───── QUOTED PASSAGE ─────
AW: [ISSUE-106][I18N-ISSUE-246] Storage Size - unit from Stephan Walter on 2013-04-02 (www-international@w3.org from April to June 2013)

From: Stephan Walter <stephan.walter@cocomore.com>
Date: Tue, 2 Apr 2013 08:36:01 +0000
To: Yves Savourel <ysavourel@enlaso.com>, "public-multilingualweb-lt-comments@w3.org" <public-multilingualweb-lt-comments@w3.org>, 'www-international' <www-international@w3.org>
Message-ID: <0e78fb4686b447eaad6c3a9be7458f2e@DB3PR05MB041.eurprd05.prod.outlook.com>

Hi all,

I totally agree with Ives. In fact I think we should also include a sentence pointing out that the data category is not intended to encode display-related properties.
─────
List every distinct email address that appears in the mailing-list message above about the storage size unit.
───── STORED DATA ─────
Simulation summary

1. BH2OH adsorbed on the Mo (321) facet: RPBE//rev-vdW-DF2 (remark: the same calculation in rev-vdW-DF2 missed its lab check on binding energies) adsorption free energy in the harmonic approximation at 200 °C and 10 Pa -0.02 eV, adsorption free energy in the harmonic approximation at 300 °C and 10 Pa 0.25 eV, adsorption free energy in the harmonic approximation at 400 °C and 10 Pa 0.51 eV
2. CH3NH2/MoSi2(10-11) (hexagonal phase, Si termination): optB88-vdW//rev-vdW-DF2 (remark: the same calculation in rev-vdW-DF2 missed its lab check on binding energies) adsorption free energy in the harmonic approximation at 200 °C and 10 Pa 0.04 eV, adsorption free energy in the harmonic approximation at 300 °C and 10 Pa 0.29 eV, adsorption free energy in the harmonic approximation at 400 °C and 10 Pa 0.54 eV
3. CH3F(ads) on NiSi(111) with Ni/Si termination: rev-vdW-DF2 (remark: this method missed its lab check on binding energies) adsorption free energy in the harmonic approximation at 200 °C and 10 Pa 0.73 eV, adsorption free energy in the harmonic approximation at 300 °C and 10 Pa 0.92 eV, adsorption free energy in the harmonic approximation at 400 °C and 10 Pa 1.11 eV
4. Si3H8 adsorbed on Si-terminated C54-TiSi2(111): r2SCAN+rVV10//rev-vdW-DF2 (remark: the same calculation in rev-vdW-DF2 missed its lab check on binding energies; some starts fell apart, so it may be short-lived) adsorption free energy in the harmonic approximation at 200 °C and 10 Pa 0.52 eV, adsorption free energy in the harmonic approximation at 300 °C and 10 Pa 0.80 eV, adsorption free energy in the harmonic approximation at 400 °C and 10 Pa 1.09 eV
5. CH3I adsorbed on the Rh (111) facet: r2SCAN+rVV10//rev-vdW-DF2 (remark: the same calculation in rev-vdW-DF2 missed its lab check on binding energies; the slab's lower magnetic state isn't used) adsorption free energy in the harmonic approximation at 200 °C and 10 Pa -0.29 eV, adsorption free energy in the harmonic approximation at 300 °C and 10 Pa -0.07 eV, adsorption free energy in the harmonic approximation at 400 °C and 10 Pa 0.15 eV
6. HI(ads) on Mo3Si(110) with Si termination: optB88-vdW//rev-vdW-DF2 (remark: the same calculation in rev-vdW-DF2 missed its lab check on binding energies; some starts fell apart, so it may be short-lived) adsorption free energy in the harmonic approximation at 200 °C and 10 Pa 0.53 eV, adsorption free energy in the harmonic approximation at 300 °C and 10 Pa 0.75 eV, adsorption free energy in the harmonic approximation at 400 °C and 10 Pa 0.96 eV
7. AlBrI2(ads) on Al3Ta(110) with Al termination: r2SCAN+rVV10//rev-vdW-DF2 (remark: the same calculation in rev-vdW-DF2 missed its lab check on binding energies) adsorption free energy in the harmonic approximation at 200 °C and 10 Pa -1.31 eV, adsorption free energy in the harmonic approximation at 300 °C and 10 Pa -1.04 eV, adsorption free energy in the harmonic approximation at 400 °C and 10 Pa -0.77 eV
8. TaBr3(ads) on TaSi2(10-12) with Si termination: RPBE//rev-vdW-DF2 (remark: the same calculation in rev-vdW-DF2 missed its lab check on binding energies; the surface itself rearranges) adsorption free energy in the harmonic approximation at 200 °C and 10 Pa -1.63 eV, adsorption free energy in the harmonic approximation at 300 °C and 10 Pa -1.33 eV, adsorption free energy in the harmonic approximation at 400 °C and 10 Pa -1.03 eV
9. Al(C2H5)2Cp adsorbed on Al/Ir-terminated IrAl(110): RPBE//rev-vdW-DF2 (remark: the same calculation in rev-vdW-DF2 missed its lab check on binding energies) adsorption free energy in the harmonic approximation at 200 °C and 10 Pa 0.53 eV, adsorption free energy in the harmonic approximation at 300 °C and 10 Pa 0.88 eV, adsorption free energy in the harmonic approximation at 400 °C and 10 Pa 1.23 eV
10. CH3NCCH2(ads) on CoSi2(111) with Si termination: optB88-vdW//rev-vdW-DF2 (remark: the same calculation in rev-vdW-DF2 missed its lab check on binding energies) adsorption free energy in the harmonic approximation at 200 °C and 10 Pa -0.83 eV, adsorption free energy in the harmonic approximation at 300 °C and 10 Pa -0.54 eV, adsorption free energy in the harmonic approximation at 400 °C and 10 Pa -0.25 eV
11. C6H6 adsorbed on the Ir (211) facet: RPBE//rev-vdW-DF2 (remark: the same calculation in rev-vdW-DF2 missed its lab check on binding energies) adsorption free energy in the harmonic approximation at 200 °C and 10 Pa 0.20 eV, adsorption free energy in the harmonic approximation at 300 °C and 10 Pa 0.48 eV, adsorption free energy in the harmonic approximation at 400 °C and 10 Pa 0.74 eV
12. C2H6 adsorbed on Cu(111): optB88-vdW//rev-vdW-DF2 (remark: the same calculation in rev-vdW-DF2 missed its lab check on binding energies) adsorption free energy in the harmonic approximation at 200 °C and 10 Pa 0.65 eV, adsorption free energy in the harmonic approximation at 300 °C and 10 Pa 0.83 eV, adsorption free energy in the harmonic approximation at 400 °C and 10 Pa 1.01 eV
13. SiH2I2* on Si-terminated TiSi(210) (cell axes b < c < a): RPBE//rev-vdW-DF2 (remark: the same calculation in rev-vdW-DF2 missed its lab check on binding energies; some starts fell apart, so it may be short-lived) adsorption free energy in the harmonic approximation at 200 °C and 10 Pa 0.54 eV, adsorption free energy in the harmonic approximation at 300 °C and 10 Pa 0.80 eV, adsorption free energy in the harmonic approximation at 400 °C and 10 Pa 1.06 eV
14. CH3NCH2 adsorbed on Al-terminated γ-TiAl(110): optB88-vdW//rev-vdW-DF2 (remark: the same calculation in rev-vdW-DF2 missed its lab check on binding energies) adsorption free energy in the harmonic approximation at 200 °C and 10 Pa -0.16 eV, adsorption free energy in the harmonic approximation at 300 °C and 10 Pa 0.12 eV, adsorption free energy in the harmonic approximation at 400 °C and 10 Pa 0.40 eV
15. single-atom Br adsorbate on the Si termination of tetragonal WSi2(112): rev-vdW-DF2 (remark: this method missed its lab check on binding energies) adsorption free energy in the harmonic approximation at 200 °C and 10 Pa -2.31 eV, adsorption free energy in the harmonic approximation at 300 °C and 10 Pa -2.11 eV, adsorption free energy in the harmonic approximation at 400 °C and 10 Pa -1.91 eV
16. NiI2(ads) on NiAl(110) with Al/Ni termination: rev-vdW-DF2 (remark: this method missed its lab check on binding energies) adsorption free energy in the harmonic approximation at 200 °C and 10 Pa -2.22 eV, adsorption free energy in the harmonic approximation at 300 °C and 10 Pa -1.94 eV, adsorption free energy in the harmonic approximation at 400 °C and 10 Pa -1.67 eV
─────
FINISHED EXERCISE:
stephan.walter@cocomore.com
ysavourel@enlaso.com
public-multilingualweb-lt-comments@w3.org
www-international@w3.org